**Set of tasks:**
A – According to the forum post on imputing missing values in the Smart recruits hackathon, roughly how many rows have all the values of the Manager Variables missing?
B – List the six numbered steps given in the forum post on imputing missing values, leaving out the code.

**Extract:**
Imputing missing values in the Smart recruits hackathon



Hello People,

In the Smart recruits hackathon there are about 1600 rows where all the values of Manager Variables are missing.
My idea is to create a unique manager ID for each manager(each manager has unique values for all the manager variables) and create a model with target variable as ID and independent variables as all applicant variables.
To deal with them the following is what I did:

  1. Split the data set to ‘missing’(even if one value in any row is missing) and ‘non missing’ (none of the values are missing) datasets.

  2. Extract all the values of Manager variable from the non missing data set.

  3. Assign IDs for each unique Manager.

  4. Merge and Assign the corresponding ID to each manager in the non missing data set.

  5. Create a model where the target variable is ID and independent variables as all applicant variables.

  6. Predict the corresponding IDs for each row in the ‘missing’ dataset.
    The code:
    test$Business_Sourced = 2
    combo = rbind(train, test)
    filled = na.omit(combo)
    notfilled = subset(combo, !(ID %in% filled$ID))

     y = filled %>% select(Office_PIN, Manager_DOJ:Manager_Num_Products2)
     manager = unique(y)
     manager$newvar <- seq(1,6641,1)
     z = merge(manager, filled, by = c("Office_PIN", "Manager_DOJ","Manager_Joining_Designation", "Manager_Current_Designation", "Manager_Grade", "Manager_Status", "Manager_Gender", "Manager_DoB", "Manager_Num_Application", "Manager_Num_Coded","Manager_Business", "Manager_Num_Products", "Manager_Business2", "Manager_Num_Products2"))

**Data provided:**
Estimated by a model fitted to DFT

When diffusion of the As_{Zn}-V_{Zn} complex in Te1 Zn1 (q = -2) is calculated with surrogate HSE06, the migration barrier is 1.73 eV.

When W interstitial migration in bixbyite Sc2O3 in Ia-3, No. 206 (q = +2) is calculated with surrogate r2SCAN, the migration barrier is 2.31 eV.

We ran ML-HSE06 on the Zn_{Sn}-Y_{Sn} associate in tetragonal SnO (remark: shallow levels aren't counted) and found that its trap depth Ec − Et (−/0) is 0.35 eV.

We ran estimated HSE06 on the Si_{Ce}-Ce_{O} associate in ceria (CeO2) in Fm-3m, No. 225 (remark: shallow levels aren't counted) and found that its trap depth Ec − Et (3+/5+) is 1.37 eV.

When Si on Ga's site next to interstitial vanadium (V, which isn't a vacancy) in zinc-blende GaAs in F-43m is calculated with surrogate HSE06 (remark: shallow levels aren't counted), the trap level Et − Ev (0/+) is 1.22 eV.

We ran ML-HSE06 on Zr interstitial migration in Cd1 Te1 (q = +1) and found that its migration barrier is 1.1 eV.

When the Cl_{i}-Zn_{Si} associate in Si is calculated with ML-predicted HSE06, the binding energy Eb (isolated defects minus complex) for Zn_{Si}^0 + Cl_{i}^+ → (Zn_{Si}–Cl_{i})^+ is 1.24 eV.

We ran ML-predicted HSE06 on Be on Ti's site next to W on Ti's site in rutile TiO2 in P42/mnm and found that its binding energy Eb (isolated defects minus complex) for neutral pair from neutral constituents is 4.93 eV.

When diffusion of the Fe_{Si}-V_{Si} complex in 4H-SiC in P63mc, No. 186 (q = -1) is calculated with ML-estimated r2SCAN, the migration barrier is 3.58 eV.

When the Re_{Ga}-Be_{Ga} associate in Ga1 N1 is calculated with ML-estimated HSE06, the binding energy Eb (isolated defects minus complex) for neutral pair from neutral constituents is 2.75 eV.

When the Ga_{W}-B_{W} associate in 2H-WSe2 is calculated with ML-predicted HSE06 (remark: shallow levels aren't counted), the trap level Et − Ev (2−/−) is 0.63 eV.

We ran surrogate HSE06 on the Ni_{Sn}-Ca_{Sn} associate in cassiterite (SnO2) (remark: shallow levels aren't counted) and found that its trap level Et − Ev (−/0) is 1.05 eV.

We ran ML-r2SCAN on diffusion of the Ga_{N}-V_{N} complex in rock salt ZrN in Fm-3m, No. 225 and found that its migration barrier is 3.84 eV.

We ran ML-predicted HSE06 on the Nb_{Zn}-Na_{Zn} associate in O1 Zn1 (remark: shallow levels aren't counted) and found that its trap level Et − Ev (0/+) is 2.49 eV.

We ran estimated HSE06 on the Ta_{Si}-Si_{O} associate in hafnon (HfSiO4) and found that its binding energy Eb (isolated defects minus complex) for Si_{O}^6+ + Ta_{Si}^+ → (Si_{O}–Ta_{Si})^7+ is -0.98 eV.

When Ga on P's site next to O on P's site in zinc-blende InP in F-43m is calculated with estimated HSE06 (remark: shallow levels aren't counted), the trap level Et − Ev (+/2+) is 0.25 eV.

When the F_{O}-Ba_{Si} associate in α-quartz SiO2 is calculated with surrogate HSE06 (remark: shallow levels aren't counted), the trap level Et − Ev (3−/−) is 7.31 eV.

We ran ML-HSE06 on the K_{i}-V_{Al} associate in alpha-Al2O3 (remark: shallow levels aren't counted) and found that its trap level Et − Ev (2−/−) is 1.71 eV.

When Pt interstitial migration in rutile GeO2 in P42/mnm, No. 136 (q = +2) is calculated with estimated HSE06, the migration barrier is 1.31 eV.

When the N_{i}-Se_{O} associate in cubic In2O3 is calculated with estimated HSE06 (remark: shallow levels aren't counted), the trap level Et − Ev (+/3+) is 1.29 eV.

When Fe migration by the interstitial mechanism in HfO2 in P21/c (monoclinic, charge +2) is calculated with surrogate r2SCAN, the migration barrier is 3.47 eV.

We ran estimated HSE06 on the Fe_{Si}-C_{N} associate in beta-Si3N4 and found that its binding energy Eb (isolated defects minus complex) for C_{N}^+ + Fe_{Si}^0 → (C_{N}–Fe_{Si})^+ is 0.85 eV.

When Mg migration by the interstitial mechanism in ZrO2 in P42/nmc (tetragonal, charge +2) is calculated with ML-predicted r2SCAN, the migration barrier is 2.12 eV.

We ran estimated HSE06 on the K_{i}-Hf_{Ga} associate in β-Ga2O3 in C2/m, No. 12 and found that its binding energy Eb (isolated defects minus complex) for neutral pair from neutral constituents is -0.34 eV.

We ran surrogate HSE06 on Cl on Ge's site next to Ga on Ge's site in diamond-cubic Ge in Fd-3m and found that its binding energy Eb (isolated defects minus complex) for Cl_{Ge}^+ + Ga_{Ge}^- → (Cl_{Ge}–Ga_{Ge})^0 is 1.03 eV.

We ran ML-HSE06 on Pt interstitial migration in zinc blende ZnS in F-43m, No. 216 (q = +1) and found that its migration barrier is 0.56 eV.

We ran ML-estimated HSE06 on the O_{C}-Bi_{C} associate in diamond (C) (remark: shallow levels aren't counted) and found that its trap level Et − Ev (−/0) is 3.47 eV.

When the Ga_{Zr}-Fe_{Zr} associate in ordered Hf0.5Zr0.5O2 in Pc, No. 7 (ordered alloy structure) is calculated with ML-HSE06 (remark: shallow levels aren't counted), the trap level Et − Ev (0/+) is 0.86 eV.

When Sn interstitial migration in Ga1 P1 (q = +4) is calculated with ML-r2SCAN, the migration barrier is 1.83 eV.

When the La_{Sr}-Cl_{O} associate in tetragonal SrTiO3 in I4/mcm, No. 140 is calculated with estimated HSE06, the binding energy Eb (isolated defects minus complex) for Cl_{O}^+ + La_{Sr}^+ → (Cl_{O}–La_{Sr})^2+ is -0.23 eV.

We ran surrogate HSE06 on the La_{B}-C_{B} associate in zinc blende BN and found that its binding energy Eb (isolated defects minus complex) for C_{B}^+ + La_{B}^+ → (C_{B}–La_{B})^2+ is 0.12 eV.

We ran ML-r2SCAN on Ca interstitial migration in orthorhombic YF3 in Pnma, No. 62 (q = +2) and found that its migration barrier is 1.59 eV.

**Outputs in order:**
A – About 1600 rows.

B –
1. Split the data set to ‘missing’ (even if one value in any row is missing) and ‘non missing’ (none of the values are missing) datasets.
2. Extract all the values of Manager variable from the non missing data set.
3. Assign IDs for each unique Manager.
4. Merge and Assign the corresponding ID to each manager in the non missing data set.
5. Create a model where the target variable is ID and independent variables as all applicant variables.
6. Predict the corresponding IDs for each row in the ‘missing’ dataset.